Pre-action Independent Report
To enable the Litigant in Person to best share the merits of their claim and to calculate its value with the intention of:
- encouraging the exchange of early and full information about the expert issues involved in a prospective legal claim;
- enabling the parties to avoid or reduce the scope of litigation by agreeing the whole or part of an expert issue before commencement of proceedings; and
- supporting the efficient management of proceedings where litigation cannot be avoided.
Small Claims Track Independent Report
Try and keep the cost of the report proportionate to the value of the claim.
Whatever expert you use you choose to use, you should ask your expert to include the following:
- what the problem is
- what the cause of the problem is (bad workmanship, inherent defect, faulty components)
- what needs to be done to put the matter right
- how much this will cost
- if relevant, photographs, diagrams, plans
Party Appointed Expert Report
On the Direction of the Judge after a claim and defence is filed. An expert instructed by just one party in a claim, and whose opinion is to be put before the court, is a party-appointed expert.
Single Joint Expert Report
On the Direction of the Judge after a claim and defence is filed. Where the expert witness is instructed by all the parties in a claim, then the single joint expert role applies.
Expert statement of truth
"I confirm that I have made clear which facts and matters referred to in this report are within my own knowledge and which are not. Those that are within my own knowledge I confirm to be true. The opinions I have expressed represent my true and complete professional opinions on the matters to which they refer."
Understanding the role of the Expert in the claim process
- Experts always owe a duty to exercise reasonable skill and care to those instructing them, and to comply with any relevant professional code of ethics.
However when they are instructed to provide a report of evidence for the purpose of civil proceedings in England and Wales they have an overriding duty to help the court on matters within their expertise (CPR 35.3). This duty overrides any obligation to the person instructing or paying them. Experts must not serve the exclusive interest of those who retain them.
- Experts are aware of the overriding objective that courts deal with cases justly. This includes dealing with cases proportionately, expeditiously and fairly.
- Experts are under an obligation to assist the court so as to enable them to deal with cases in accordance with the overriding objective. However the overriding objective does not impose on experts any duty to act as mediators between the parties or require them to trespass on the role of the court in deciding facts. (CPR 1.1).
- Experts should provide opinions which are independent, regardless of the pressures of litigation. In this context, a useful test of "independence" is that the expert would express the same opinion if given the same instructions by an opposing party.
- Experts should confine their opinions to matters which are material to the disputes between the parties and provide opinions only in relation to matters which lie within their expertise.
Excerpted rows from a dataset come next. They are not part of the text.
Relaxed point defects in ZnMgAl2Ga2Te2Se6 (C2)

Each is one defect in a periodic cell, named by the atoms that it adds and removes. Nearby atoms may have rearranged, and its site needn't be the most stable one. Unless it was free, the lattice is the bulk crystal's, which may come from another functional.

One Se vacancy (Al8Ga8Mg4Se23Te8Zn4, charge +2), relaxed in r2SCAN+rVV10:
55
Lattice="-8.2416 0 7.9882 -8.1988 0 -8.0595 -0.0214 -11.0588 8.0238" pbc="T T T"
Se -8.182 -1.309 -5.958
Mg -8.105 -5.362 -4.054
Se -8.236 -1.353 -2.062
Se -8.13 -6.925 -2.022
Ga -6.136 -2.587 -2.044
Se -4.05 -1.37 -1.986
Se -12.287 -1.318 -2.015
Te -10.239 -3.941 -0.204
Al -8.215 -5.566 -0.082
Zn -12.328 -5.519 -0.017
Al -12.295 -0.014 -0.018
Al -4.119 -0.017 -0.023
Te -6.159 -3.978 0.201
Se -12.406 -1.374 1.921
Se -4.192 -1.363 1.949
Ga -6.778 -8.558 1.986
Se -12.321 -6.882 2.014
Se -8.348 -6.815 1.97
Ga -10.297 -2.562 2.007
Ga -2.092 -2.514 2.007
Se -8.207 -1.323 2.064
Mg -12.356 -10.843 3.939
Se -10.158 -9.492 3.926
Al -12.31 -5.347 3.862
Se -14.244 -3.903 3.912
Al -8.279 -10.978 4.044
Mg -4.107 -10.885 3.988
Mg -8.177 -5.279 4.049
Se -10.377 -3.923 3.996
Se -2.019 -3.866 4.026
Se -5.99 -3.843 3.976
Se -6.339 -9.503 4.077
Al -4.001 -4.9 4.626
Se -12.349 -6.892 5.73
Ga -10.226 -8.115 5.905
Se -4.145 -6.856 5.889
Se -8.291 -1.277 5.862
Ga -2.018 -8.127 5.96
Se -8.141 -6.899 6.011
Ga -6.205 -2.487 6.01
Zn -12.301 -5.196 7.387
Te -14.368 -9.438 7.721
Te -6.163 -9.465 7.799
Te -10.167 -3.898 7.804
Zn -8.267 -10.996 8.021
Zn -0.064 -11.04 7.999
Al -8.189 -5.575 7.994
Te -10.356 -9.38 8.171
Te -2.116 -9.441 8.193
Te -6.195 -3.915 8.189
Ga -6.216 -8.131 10.026
Se -8.289 -6.897 9.963
Se -10.223 -9.428 11.926
Al -8.27 -10.859 11.963
Se -6.323 -9.457 12.042

One Se vacancy (Al8Ga8Mg4Se23Te8Zn4, charge -2), relaxed in r2SCAN+rVV10:
55
Lattice="-8.2416 0 7.9882 -8.1988 0 -8.0595 -0.0214 -11.0588 8.0238" pbc="T T T"
Se -8.187 -1.321 -6.043
Mg -8.185 -5.248 -4.056
Se -8.057 -1.279 -2.159
Se -8.189 -6.844 -2.038
Ga -6.029 -2.676 -1.975
Se -12.338 -1.389 -2.017
Se -3.972 -1.38 -1.982
Te -10.284 -3.902 -0.235
Al -8.262 -5.541 -0.013
Al -4.095 -0.012 -0.032
Te -6.174 -4.052 0.228
Zn -4.273 -5.821 1.589
Ga -5.829 -7.804 1.701
Se -8.237 -6.927 1.896
Se -12.338 -6.816 1.947
Se -12.373 -1.334 1.906
Se -4.127 -1.349 1.938
Ga -10.301 -2.58 1.993
Ga -2.04 -2.649 2.017
Se -8.236 -1.273 2.036
Se -6.232 -9.401 3.778
Al -8.103 -10.876 3.898
Se -10.125 -9.55 3.909
Al -12.284 -5.409 3.918
Mg -8.158 -5.342 3.892
Al -3.971 -5.122 3.894
Se -14.208 -3.928 3.937
Mg -12.333 -10.883 3.969
Mg -4.17 -10.848 4.005
Se -10.354 -3.947 3.978
Se -6.067 -3.836 4.042
Se -2.028 -3.681 4.201
Ga -10.305 -8.074 5.819
Se -12.322 -6.829 5.781
Se -4.133 -6.728 5.774
Ga -2.091 -8.036 5.926
Se -8.398 -1.283 5.87
Se -8.173 -6.896 5.966
Ga -6.298 -2.51 5.992
Te -14.424 -9.499 7.642
Te -6.146 -9.44 7.762
Al -12.408 -11.05 7.939
Zn -8.26 -10.988 7.947
Zn -4.205 -5.466 7.908
Zn -0.057 -10.988 7.996
Al -8.351 -5.579 7.952
Te -10.631 -4.348 8.042
Te -10.371 -9.421 8.077
Te -2.133 -9.396 8.15
Te -6.339 -3.931 8.173
Ga -6.199 -8.11 10.002
Se -8.277 -6.875 9.978
Se -10.238 -9.427 11.928
Al -8.299 -10.863 11.976
Se -6.32 -9.474 11.995

One Se vacancy (Al8Ga8Mg4Se23Te8Zn4, charge +1, atomic moments summing to 0.4 μB), loosely relaxed in r2SCAN+rVV10:
55
Lattice="-8.2416 0 7.9882 -8.1988 0 -8.0595 -0.0214 -11.0588 8.0238" pbc="T T T"
Se -8.159 -1.267 -5.983
Mg -8.124 -5.336 -4.07
Se -8.236 -1.358 -2.072
Se -8.16 -6.902 -2.03
Ga -6.13 -2.583 -2.038
Se -4.048 -1.352 -1.998
Se -12.313 -1.318 -2.017
Te -10.284 -3.946 -0.234
Al -8.247 -5.552 -0.082
Al -12.298 -0.013 -0.029
Al -4.104 -0.015 -0.023
Te -6.175 -3.978 0.202
Se -12.377 -1.36 1.925
Se -4.139 -1.369 1.936
Ga -6.854 -8.587 1.975
Se -12.335 -6.886 2.024
Se -8.369 -6.802 1.971
Ga -10.284 -2.608 2.007
Ga -2.041 -2.553 1.998
Se -8.222 -1.313 2.054
Mg -12.347 -10.864 3.934
Se -10.155 -9.498 3.927
Al -12.304 -5.347 3.869
Se -14.236 -3.906 3.922
Al -8.253 -10.968 4.037
Mg -4.109 -10.853 3.981
Mg -8.145 -5.267 4.04
Se -10.373 -3.934 4.029
Se -5.985 -3.868 3.95
Se -2.005 -3.881 3.974
Se -6.336 -9.467 4.085
Al -3.967 -4.671 5.034
Se -12.344 -6.898 5.734
Se -4.16 -6.941 5.841
Ga -10.228 -8.128 5.912
Ga -2.049 -8.129 5.944
Se -8.3 -1.275 5.873
Se -8.156 -6.899 6.009
Ga -6.23 -2.534 5.954
Zn -12.313 -5.22 7.418
Te -14.344 -9.4 7.71
Te -6.16 -9.47 7.809
Te -10.179 -3.907 7.758
Zn -8.267 -11.003 8.009
Zn -0.032 -10.992 7.974
Al -8.192 -5.571 7.99
Zn -4.148 -5.608 7.977
Te -10.352 -9.386 8.188
Te -2.11 -9.44 8.182
Te -6.192 -3.937 8.17
Ga -6.219 -8.14 10.042
Se -8.286 -6.901 9.96
Se -10.205 -9.438 11.906
Al -8.264 -10.871 11.969
Se -6.316 -9.468 12.057

One Se vacancy (Al8Ga8Mg4Se23Te8Zn4, charge -1, atomic moments summing to 0.5 μB), relaxed in r2SCAN+rVV10:
55
Lattice="-8.2416 0 7.9882 -8.1988 0 -8.0595 -0.0214 -11.0588 8.0238" pbc="T T T"
Se -8.182 -1.315 -6.043
Mg -8.167 -5.272 -4.057
Se -8.08 -1.287 -2.178
Se -8.175 -6.854 -2.033
Ga -6.031 -2.656 -2.02
Se -12.311 -1.358 -2.022
Se -3.967 -1.382 -1.978
Te -10.302 -3.91 -0.239
Zn -8.21 -10.959 -0.062
Al -8.28 -5.543 -0.025
Al -4.093 -0.007 -0.031
Te -6.202 -4.036 0.195
Zn -4.35 -5.811 1.426
Ga -5.931 -7.825 1.847
Se -8.256 -6.912 1.915
Se -12.391 -1.338 1.903
Se -4.135 -1.339 1.945
Se -12.329 -6.817 1.962
Ga -10.309 -2.575 1.989
Ga -2.055 -2.617 2.018
Se -8.232 -1.287 2.032
Se -6.223 -9.386 3.841
Al -8.121 -10.87 3.896
Se -10.12 -9.522 3.893
Al -12.285 -5.402 3.934
Mg -8.196 -5.327 3.923
Al -4.031 -5.189 3.939
Se -14.212 -3.929 3.914
Mg -12.326 -10.854 3.96
Mg -4.145 -10.86 4.002
Se -10.366 -3.924 3.986
Se -6.063 -3.857 3.977
Se -2.08 -3.776 4.146
Ga -10.304 -8.071 5.822
Se -12.319 -6.817 5.811
Se -4.14 -6.785 5.77
Ga -2.062 -8.063 5.916
Se -8.324 -1.277 5.876
Se -8.173 -6.893 5.973
Ga -6.235 -2.522 5.966
Te -14.368 -9.42 7.708
Te -6.145 -9.443 7.775
Zn -8.253 -10.999 7.946
Zn -4.213 -5.483 7.918
Al -12.375 -11.039 7.955
Al -8.354 -5.588 7.961
Te -10.345 -9.409 8.079
Te -2.116 -9.403 8.145
Te -10.644 -4.332 8.053
Te -6.336 -3.936 8.143
Ga -6.19 -8.109 10.012
Se -8.272 -6.882 9.978
Se -10.223 -9.438 11.916
Al -8.277 -10.868 11.964
Se -6.316 -9.463 12.013

One Te vacancy (Al8Ga8Mg4Se24Te7Zn4, charge +2), relaxed in r2SCAN+rVV10:
55
Lattice="-8.2416 0 7.9882 -8.1988 0 -8.0595 -0.0214 -11.0588 8.0238" pbc="T T T"
Se -8.229 -1.328 -5.962
Mg -8.313 -5.317 -4.009
Ga -6.117 -2.171 -2.535
Se -8.249 -1.261 -2.138
Se -8.155 -6.918 -1.969
Se -12.245 -1.345 -2.038
Se -4.005 -1.332 -1.993
Te -10.213 -3.86 -0.244
Al -12.338 -0.009 -0.067
Al -8.722 -5.873 0.034
Se -4.26 -1.403 1.912
Se -12.39 -1.337 1.923
Ga -6.191 -8.184 1.996
Ga -2.135 -2.562 2.042
Ga -10.298 -2.541 2.025
Se -8.177 -1.35 2.048
Se -4.146 -6.865 2.146
Se -12.322 -6.815 2.067
Se -8.221 -6.84 2.056
Mg -12.37 -10.874 3.92
Al -8.279 -10.847 3.915
Mg -4.077 -10.783 3.949
Se -10.207 -9.438 3.866
Se -6.058 -3.89 3.903
Se -6.309 -9.465 4.033
Al -12.283 -5.344 3.977
Al -4.143 -5.325 4.02
Se -14.316 -4.001 3.999
Se -10.411 -3.865 4.036
Mg -8.231 -5.227 4.066
Se -2.227 -3.885 4.057
Ga -2.076 -8.168 5.924
Ga -10.243 -8.137 5.893
Se -12.354 -6.864 5.872
Se -4.123 -6.834 5.908
Ga -6.134 -2.569 5.928
Se -8.227 -1.313 5.873
Se -8.175 -6.874 6.018
Te -14.392 -9.458 7.754
Te -6.165 -9.393 7.801
Te -10.279 -3.897 7.788
Al -4.182 -11.031 8.038
Zn -11.903 -5.845 8.029
Al -8.216 -5.526 7.994
Zn -4.148 -5.498 8
Zn -8.213 -10.978 8.05
Te -10.328 -9.448 8.131
Te -2.106 -9.47 8.169
Te -6.2 -3.892 8.17
Se -8.303 -6.846 9.984
Ga -6.22 -8.082 10.055
Se -10.142 -9.448 11.893
Al -8.209 -10.901 11.981
Se -6.308 -9.431 12.053
Zn -8.26 -11.052 15.998

One Te vacancy (Al8Ga8Mg4Se24Te7Zn4, charge -2), relaxed in r2SCAN+rVV10:
55
Lattice="-8.2416 0 7.9882 -8.1988 0 -8.0595 -0.0214 -11.0588 8.0238" pbc="T T T"
Se -8.263 -1.346 -5.988
Mg -8.174 -5.282 -4.105
Se -8.418 -1.243 -2.169
Se -8.043 -6.79 -2.061
Se -12.24 -1.343 -2.032
Se -4.354 -1.503 -1.854
Ga -6.563 -2.984 -1.62
Al -7.293 -5.28 -0.176
Te -9.946 -4.019 -0.181
Zn -12.167 -5.44 -0.056
Zn -8.217 -11.039 -0.046
Zn -4.773 -5.593 0.022
Al -4.146 -0.04 -0.036
Se -8.103 -6.682 1.77
Ga -10.243 -2.599 1.928
Se -12.323 -1.342 1.905
Se -12.326 -6.805 2.03
Ga -2.154 -2.625 1.992
Se -8.185 -1.27 2.006
Se -4.216 -1.336 1.976
Ga -6.187 -8.095 2.112
Se -4.075 -6.899 2.148
Se -10.169 -9.377 3.843
Al -12.386 -5.304 3.933
Mg -8.256 -5.297 3.903
Se -6.04 -3.936 3.91
Al -8.292 -10.906 3.962
Mg -12.321 -10.806 3.959
Se -6.311 -9.542 4.037
Al -4.098 -5.379 3.991
Se -14.296 -3.877 3.966
Se -10.415 -3.881 3.985
Se -2.189 -3.92 4.041
Mg -4.165 -11.018 4.135
Se -12.333 -6.82 5.792
Ga -10.274 -8.054 5.86
Se -4.069 -6.814 5.931
Ga -6.127 -2.577 5.918
Se -8.213 -1.317 5.862
Ga -1.936 -8.018 5.991
Se -8.176 -6.831 5.969
Te -14.378 -9.447 7.835
Te -6.161 -9.421 7.815
Te -10.53 -4.069 7.84
Zn -8.287 -10.976 7.897
Al -8.335 -5.488 7.95
Al -12.338 -11.046 7.966
Te -10.35 -9.37 8.116
Te -6.199 -3.939 8.128
Te -2.103 -9.463 8.162
Se -8.313 -6.857 9.923
Ga -6.212 -8.059 10.018
Al -8.235 -10.887 11.971
Se -10.221 -9.526 12.045
Se -6.319 -9.433 12.028

One Te vacancy (Al8Ga8Mg4Se24Te7Zn4, charge +1, atomic moments summing to 0.5 μB), relaxed in r2SCAN+rVV10:
55
Lattice="-8.2416 0 7.9882 -8.1988 0 -8.0595 -0.0214 -11.0588 8.0238" pbc="T T T"
Se -8.235 -1.322 -5.941
Mg -8.288 -5.331 -4.013
Ga -6.085 -1.839 -3.04
Se -8.29 -1.294 -2.107
Se -8.168 -6.935 -1.968
Se -12.243 -1.333 -2.028
Se -3.952 -1.36 -1.93
Te -10.22 -3.865 -0.243
Zn -12.347 -5.502 -0.053
Zn -8.236 -11.047 -0.027
Al -8.775 -5.915 0.035
Al -4.142 0.001 -0.001
Se -4.246 -1.378 1.945
Se -12.378 -1.329 1.929
Ga -6.197 -8.19 2.018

- Experts should take into account all material facts before them at the time that they give their opinion. Their reports should set out those facts and any literature or any other material on which they have relied in forming their opinions. They should indicate if an opinion is provisional, or qualified, or where they consider that further information is required or if, for any other reason, they are not satisfied that an opinion can be expressed finally and without qualification.
An Expert Witness may need to be involved in court proceedings and may be called to give evidence.